▶ Work instruction
According to the article on video retrieval by hand-drawn sketch, about how many videos are retrieved when the keywords "dog ball playing" are typed into GoogleVideo?

Utilization of Textural Features in Video Retrieval System by Hand-writing Sketch

Автор: Hiroki Kobayashi, Masashi Toda

Журнал: International Journal of Image, Graphics and Signal Processing(IJIGSP) @ijigsp

Статья в выпуске: 8 vol.4, 2012 года.

Бесплатный доступ

In this paper we propose a video retrieval system using texture features from a hand-drawn sketch. There is currently a lot of video content on the Internet due in part to the development of video-sharing Web sites, and sometimes users are unable to narrow the options down to the desired video because there is simply too much content to choose from. We should be able to solve this problem with a retrieval technique that uses internal movie features. Previously, our laboratory proposed a video retrieval system using three internal movie features and a sketch query. In the current study, our aim is to improve the retrieval precision by adding a new feature derived from texture.

Еще

Video Retrieval, Sketch, Texture, Density

Короткий адрес: https://sciup.org/15012344

IDR: 15012344

Текст научной статьи Utilization of Textural Features in Video Retrieval System by Hand-writing Sketch

Published Online August 2012 in MECS

These days, video content on the Internet is constantly increasing. A basic keyword search is one of the ordinary methods of retrieving the desired video, but due to the growing amount of content it is becoming increasingly difficult to rely on the keyword search method alone.

For example, if we type the keywords “dog ball playing” into GoogleVideo, about 33,100 videos are retrieved. To find our desired video from among all these, we need to check each title and the content or else somehow narrow down the search, usually by adding more keywords. Obviously, it takes a lot of time and effort to check each video, and adding keywords is also problematic because there are simply not enough keywords to adequately describe a user's mental image in terms of screen structure, action, etc. This is a serious issue because screen structure and action are both such important elements in movies. We expect to retrieve user's desired movie by using such features. Video content on the Internet is constantly, and therefore video retrieval systems that use actual video features is going to become more important.

▶ Listed entries
| (−0.167, 0.167, 0.25) | −0.860 | −0.618 | −0.447 | −0.360 | 0.025 | −0.601 | −0.094 | 0.808 |
| (0.167, 0.25, 0.375) | −0.843 | −0.643 | −0.474 | −0.292 | 0.025 | −0.562 | −0.098 | 0.843 |
| (−0.167, 0, 0.25) | −0.855 | −0.675 | −0.510 | −0.312 | −0.026 | −0.635 | −0.089 | 0.875 |
| (0.167, 0.083, 0) | −0.724 | −0.610 | −0.478 | −0.265 | −0.158 | −0.639 | −0.028 | 0.799 |
| (−0.278, 0.417, 0.125) | −0.330 | −0.138 | 0.045 | 0.293 | 0.679 | 0.028 | 0.625 | 1.554 |
| (0.278, 0.5, 0.5) | −0.275 | 0.028 | 0.038 | 0.139 | 0.643 | 0.092 | 0.574 | 1.533 |
| (0.278, 0.167, 0.125) | −0.288 | −0.156 | 0.107 | 0.193 | 0.551 | −0.029 | 0.677 | 1.456 |
| (0.278, 0.5, 0.125) | −0.339 | −0.133 | 0.031 | 0.294 | 0.695 | 0.029 | 0.629 | 1.576 |
| (0.222, 0, 0.25) | −0.592 | −0.462 | −0.275 | −0.029 | 0.223 | −0.373 | 0.313 | 1.148 |
| (0.278, 0, 0.25) | −0.457 | −0.198 | 0.107 | 0.257 | 0.544 | −0.029 | 0.694 | 1.381 |
| (−0.278, 0.5, 0.375) | −0.287 | −0.029 | 0.042 | 0.198 | 0.650 | 0.083 | 0.580 | 1.537 |
| (0.167, 0.083, 0.125) | −0.826 | −0.578 | −0.427 | −0.322 | −0.110 | −0.652 | −0.030 | 0.802 |
| (−0.222, 0.167, 0.375) | −0.574 | −0.525 | −0.295 | −0.031 | 0.294 | −0.309 | 0.263 | 1.116 |
| (−0.167, 0.25, 0.375) | −0.837 | −0.646 | −0.469 | −0.305 | 0.031 | −0.550 | −0.113 | 0.824 |
| (0.278, 0.167, 0.5) | −0.610 | −0.161 | 0.087 | 0.274 | 0.603 | 0.031 | 0.652 | 1.324 |
| (0.167, 0.5, 0.25) | −0.795 | −0.680 | −0.308 | −0.222 | 0.032 | −0.502 | −0.111 | 0.919 |
| (0.278, 0.5, 0.25) | −0.311 | −0.081 | 0.032 | 0.243 | 0.673 | 0.053 | 0.613 | 1.556 |
| (−0.278, 0.5, 0.125) | −0.342 | −0.141 | 0.039 | 0.308 | 0.692 | 0.033 | 0.622 | 1.566 |
| (0.278, 0.333, 0.25) | −0.330 | −0.113 | 0.066 | 0.226 | 0.641 | 0.033 | 0.632 | 1.503 |
| (−0.167, 0.417, 0.25) | −0.832 | −0.672 | −0.309 | −0.218 | 0.033 | −0.511 | −0.128 | 0.879 |
| (0.222, 0.417, 0.25) | −0.469 | −0.334 | −0.295 | −0.034 | 0.329 | −0.262 | 0.249 | 1.199 |
| (0.278, 0.167, 0) | −0.243 | −0.132 | 0.101 | 0.169 | 0.538 | −0.035 | 0.671 | 1.464 |
| (0.278, 0.25, 0.375) | −0.444 | −0.132 | 0.087 | 0.230 | 0.616 | 0.036 | 0.638 | 1.431 |
| (0.222, 0.417, 0.125) | −0.527 | −0.360 | −0.301 | 0.037 | 0.366 | −0.291 | 0.254 | 1.239 |
| (0.167, 0, 0.25) | −0.914 | −0.656 | −0.505 | −0.263 | −0.037 | −0.668 | −0.058 | 0.891 |
| (0.222, 0.083, 0.375) | −0.670 | −0.575 | −0.299 | 0.038 | 0.284 | −0.344 | 0.290 | 1.134 |
| (−0.278, 0.333, 0.25) | −0.334 | −0.102 | 0.065 | 0.227 | 0.641 | 0.039 | 0.618 | 1.489 |
| (0.278, 0.417, 0.375) | −0.303 | −0.039 | 0.054 | 0.180 | 0.648 | 0.073 | 0.596 | 1.515 |
| (−0.278, 0.083, 0.125) | −0.289 | −0.126 | 0.114 | 0.140 | 0.518 | −0.040 | 0.669 | 1.450 |
| (0.167, 0.417, 0.25) | −0.810 | −0.657 | −0.319 | −0.247 | 0.040 | −0.513 | −0.106 | 0.888 |
| (−0.278, 0.25, 0.375) | −0.445 | −0.110 | 0.083 | 0.214 | 0.617 | 0.041 | 0.626 | 1.417 |
| (0.167, 0.417, 0.375) | −0.720 | −0.608 | −0.364 | −0.295 | −0.041 | −0.471 | −0.104 | 0.844 |
| (0.222, 0.25, 0.5) | −0.504 | −0.489 | −0.294 | −0.041 | 0.286 | −0.275 | 0.252 | 1.125 |
| (0.111, 0.5, 0) | −1.179 | −1.097 | −0.347 | −0.175 | −0.043 | −0.740 | −0.475 | 0.779 |
| (0.222, 0.083, 0.25) | −0.580 | −0.453 | −0.269 | −0.043 | 0.236 | −0.365 | 0.309 | 1.130 |
| (0.278, 0.417, 0.25) | −0.314 | −0.091 | 0.043 | 0.237 | 0.665 | 0.048 | 0.618 | 1.540 |
| (−0.278, 0.5, 0.25) | −0.314 | −0.096 | 0.043 | 0.265 | 0.669 | 0.058 | 0.601 | 1.547 |
| (−0.278, 0.417, 0.375) | −0.305 | −0.043 | 0.053 | 0.196 | 0.646 | 0.077 | 0.586 | 1.507 |
| (0.167, 0.25, 0.25) | −0.866 | −0.587 | −0.413 | −0.333 | 0.044 | −0.584 | −0.081 | 0.821 |
| (−0.167, 0.417, 0.375) | −0.742 | −0.622 | −0.330 | −0.293 | −0.045 | −0.469 | −0.120 | 0.838 |
| (0.167, 0.167, 0.5) | −0.893 | −0.728 | −0.645 | −0.186 | 0.045 | −0.601 | −0.116 | 0.917 |
| (0.278, 0.083, 0.125) | −0.289 | −0.169 | 0.117 | 0.184 | 0.521 | −0.046 | 0.688 | 1.444 |
| (0.167, 0.167, 0.375) | −0.902 | −0.687 | −0.580 | −0.231 | 0.046 | −0.614 | −0.097 | 0.879 |
| (−0.278, 0, 0.125) | −0.289 | −0.129 | 0.114 | 0.136 | 0.507 | −0.047 | 0.672 | 1.466 |
| (−0.167, 0.25, 0.25) | −0.857 | −0.605 | −0.391 | −0.346 | 0.047 | −0.568 | −0.103 | 0.807 |
| (0.167, 0.333, 0.5) | −0.733 | −0.648 | −0.398 | −0.307 | −0.047 | −0.493 | −0.111 | 0.835 |
| (−0.167, 0, 0.125) | −0.738 | −0.604 | −0.509 | −0.318 | −0.126 | −0.636 | −0.048 | 0.804 |
| (−0.167, 0.333, 0.25) | −0.846 | −0.635 | −0.336 | −0.288 | 0.048 | −0.535 | −0.116 | 0.836 |
| (0.167, 0.167, 0.125) | −0.844 | −0.586 | −0.399 | −0.311 | −0.051 | −0.628 | −0.049 | 0.813 |
| (−0.167, 0.167, 0.125) | −0.813 | −0.610 | −0.408 | −0.309 | −0.049 | −0.611 | −0.069 | 0.802 |
| (−0.278, 0.417, 0.25) | −0.318 | −0.098 | 0.049 | 0.254 | 0.662 | 0.053 | 0.605 | 1.530 |
| (0.278, 0.25, 0.5) | −0.480 | −0.118 | 0.083 | 0.228 | 0.617 | 0.049 | 0.627 | 1.408 |
| (0.167, 0.333, 0.25) | −0.838 | −0.613 | −0.363 | −0.293 | 0.050 | −0.543 | −0.095 | 0.846 |
| (0.167, 0, 0.375) | −0.966 | −0.715 | −0.713 | −0.151 | 0.050 | −0.665 | −0.098 | 0.969 |
| (0.167, 0.167, 0) | −0.789 | −0.642 | −0.365 | −0.269 | −0.099 | −0.621 | −0.051 | 0.842 |
| (0.222, 0.25, 0) | −0.515 | −0.309 | −0.253 | −0.051 | 0.256 | −0.334 | 0.282 | 1.183 |
| (0.167, 0.083, 0.375) | −0.948 | −0.715 | −0.670 | −0.175 | 0.052 | −0.651 | −0.098 | 0.930 |
| (0.278, 0.083, 0) | −0.230 | −0.138 | 0.118 | 0.138 | 0.506 | −0.053 | 0.679 | 1.449 |
| (0.278, 0, 0.125) | −0.290 | −0.174 | 0.118 | 0.184 | 0.510 | −0.053 | 0.692 | 1.451 |
| (0.222, 0.25, 0.375) | −0.509 | −0.460 | −0.280 | −0.053 | 0.292 | −0.290 | 0.265 | 1.131 |
| (−0.167, 0.083, 0.125) | −0.767 | −0.591 | −0.488 | −0.316 | −0.103 | −0.629 | −0.054 | 0.794 |
| (−0.222, 0.417, 0.125) | −0.537 | −0.375 | −0.284 | 0.054 | 0.362 | −0.288 | 0.243 | 1.226 |
| (−0.222, 0.333, 0.25) | −0.493 | −0.360 | −0.264 | −0.054 | 0.316 | −0.275 | 0.242 | 1.149 |
| (−0.167, 0.167, 0.375) | −0.883 | −0.693 | −0.577 | −0.255 | 0.054 | −0.596 | −0.114 | 0.858 |
| (0.222, 0.5, 0.125) | −0.528 | −0.372 | −0.307 | 0.055 | 0.381 | −0.286 | 0.249 | 1.252 |
| (0.222, 0, 0.375) | −0.704 | −0.586 | −0.303 | 0.055 | 0.280 | −0.352 | 0.294 | 1.129 |
| (0.167, 0.333, 0) | −0.881 | −0.710 | −0.302 | −0.158 | 0.057 | −0.578 | −0.108 | 0.941 |
| (−0.167, 0, 0.375) | −0.932 | −0.724 | −0.715 | −0.180 | 0.057 | −0.642 | −0.117 | 0.949 |
| (0.278, 0.333, 0.375) | −0.357 | −0.085 | 0.076 | 0.197 | 0.634 | 0.057 | 0.613 | 1.477 |
| (0.167, 0.5, 0.375) | −0.681 | −0.633 | −0.346 | −0.283 | −0.057 | −0.456 | −0.105 | 0.870 |
| (0.111, 0, 0.5) | −1.246 | −1.129 | −0.864 | −0.243 | −0.058 | −0.897 | −0.478 | 0.890 |

For the density VASP printed:

```
       N       E                     dE             d eps       ncg     rms          rms(c)
DAV:   1     0.241610153943E+04    0.24161E+04   -0.62485E+04 29416   0.197E+03
DAV:   2     0.202479884809E+03   -0.22136E+04   -0.20545E+04 31636   0.900E+02
DAV:   3    -0.300457334833E+03   -0.50294E+03   -0.48274E+03 37300   0.409E+02
DAV:   4    -0.354012861551E+03   -0.53556E+02   -0.52350E+02 44036   0.161E+02
DAV:   5    -0.357715420792E+03   -0.37026E+01   -0.35363E+01 43688   0.408E+01
DAV:   6    -0.358121158063E+03   -0.40574E+00   -0.38500E+00 47224   0.109E+01    0.325E+01
DAV:   7    -0.277167607077E+03    0.80954E+02   -0.27852E+01 42904   0.449E+01    0.178E+01
DAV:   8    -0.270792469593E+03    0.63751E+01   -0.48520E+01 47648   0.393E+01    0.110E+01
DAV:   9    -0.271303502148E+03   -0.51103E+00   -0.40759E+00 42036   0.144E+01    0.962E+00
DAV:  10    -0.271288980517E+03    0.14522E-01   -0.33115E-01 45296   0.366E+00    0.788E+00
DAV:  11    -0.271377378909E+03   -0.88398E-01   -0.34683E-01 43874   0.344E+00    0.517E+00
DAV:  12    -0.271379258028E+03   -0.18791E-02   -0.61976E-01 39152   0.665E+00    0.140E+00
DAV:  13    -0.271392957071E+03   -0.13699E-01   -0.10380E-01 44394   0.245E+00    0.773E-01
DAV:  14    -0.271397815333E+03   -0.48583E-02   -0.17016E-02 40144   0.749E-01    0.536E-01
DAV:  15    -0.271402000295E+03   -0.41850E-02   -0.16132E-02 42994   0.533E-01    0.279E-01
DAV:  16    -0.271403957856E+03   -0.19576E-02   -0.68283E-03 40264   0.281E-01    0.174E-01
DAV:  17    -0.271405104261E+03   -0.11464E-02   -0.50958E-03 39266   0.198E-01    0.156E-01
DAV:  18    -0.271405991632E+03   -0.88737E-03   -0.64911E-03 36840   0.188E-01    0.109E-01
DAV:  19    -0.271406367657E+03   -0.37603E-03   -0.16833E-03 37972   0.126E-01    0.755E-02
DAV:  20    -0.271406566780E+03   -0.19912E-03   -0.31309E-03 37760   0.143E-01    0.464E-02
DAV:  21    -0.271406657416E+03   -0.90636E-04   -0.58459E-04 37114   0.854E-02    0.353E-02
DAV:  22    -0.271406672101E+03   -0.14685E-04   -0.34247E-05 21746   0.510E-02    0.223E-02
DAV:  23    -0.271406674520E+03   -0.24186E-05   -0.26808E-05 18522   0.369E-02
   1 F= -.27140667E+03 E0= -.27140194E+03  d E =-.947745E-02  mag=     2.0171
```

### The Fermi surface

Counting the electrons on the fine mesh at 300 K puts the Fermi level +80 meV from VASP's. The sheets are:

| Band | Share of the zone filled | States per eV and cell | Speed (10⁶ m/s) | Width (eV) |
| --- | --- | --- | --- | --- |
| 66↑ | 0.620 | 0.297 | 0.64 | 2.39 |
| 67↑ | 0.556 | 0.291 | 0.65 | 1.93 |
| 68↑ | 0.497 | 0.402 | 0.48 | 1.70 |
| 69↑ | 0.363 | 0.448 | 0.44 | 1.94 |
| 65↓ | 0.576 | 0.330 | 0.57 | 2.06 |
| 66↓ | 0.388 | 0.306 | 0.61 | 2.44 |

The Fermi surface of BaSrMo3PbO9 (S1250), cut by three planes through Γ, which the cross marks. The grey outline is one cell of the reciprocal lattice, whose a*, b* and c* lie along the Cartesian directions (1.00, 0.00, 0.02), (0.00, 1.00, 0.00) and (0.00, 0.00, 1.00). No sheet crosses a plane that is empty. Colours tell the bands apart. Dashed lines are those of spin ↓, the minority.

### Conduction

With one time τ between collisions, σ/τ = e² ∑ vv (−∂f/∂E) over a unit volume. At 300 K, in 10¹⁹ S/(m s), it is:

```
   52.683     0.000     0.031
    0.000     0.291     0.000
    0.031     0.000     0.513
```

Each principal value gives a plasma energy ħ√(σ/τε₀). With one free path λ instead, σ/λ is the same sum with each term over its speed. In 10¹⁴ S/m² it is:

```
    9.269     0.000     0.005
    0.000     0.061     0.000
    0.005     0.000     0.107
```

6 bands cross the Fermi level, with 0.14 states per eV and atom and a root mean square speed of 0.56×10⁶ m/s. The unscreened plasma energies along the principal axes are 0.38, 0.50 and 5.1 eV. The product of the resistivity and the free path is 32×10⁻¹⁶ Ω m², the inverse of the mean σ/λ, which is for grains side by side.

| T (K) | Fermi level (meV) | States per eV and atom | σ/τ (S/(m s)) | σ/τ on the coarser mesh | S (μV/K) | S on the coarser mesh |
| --- | --- | --- | --- | --- | --- | --- |
| 300 | +80 | 0.138 | 1.78×10²⁰ | 1.73×10²⁰ | −1.2 | −2.6 |
| 600 | +82 | 0.141 | 1.77×10²⁰ | 1.72×10²⁰ | −3.0 | −5.3 |
| 900 | +86 | 0.149 | 1.75×10²⁰ | 1.71×10²⁰ | −4.9 | −7.8 |

### Limits

The crystal conducts over twenty times better along (1.00, 0.00, 0.00) than across it. A metal so nearly one-dimensional is prone to a distortion or a spin wave that a larger cell would allow. Across that axis band transport hardly applies. Two bands touch within 0.1 eV of the Fermi level. The Fourier series rounds that crossing, which tends to make the density of states too high and the speeds too low. Spin–orbit coupling, which is strong on Pb, may split bands and reshape the sheets. A mesh twice as coarse, on the same density, changes the mean σ/τ by 3%, and a Fourier series smooths the places where bands cross. Spin–orbit coupling is left out. The time between collisions wasn't calculated, since that needs the coupling to phonons, so no resistivity is predicted. One time for all carriers often gives a metal's Seebeck coefficient the wrong sign.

▶ The completed task
About 33,100 videos.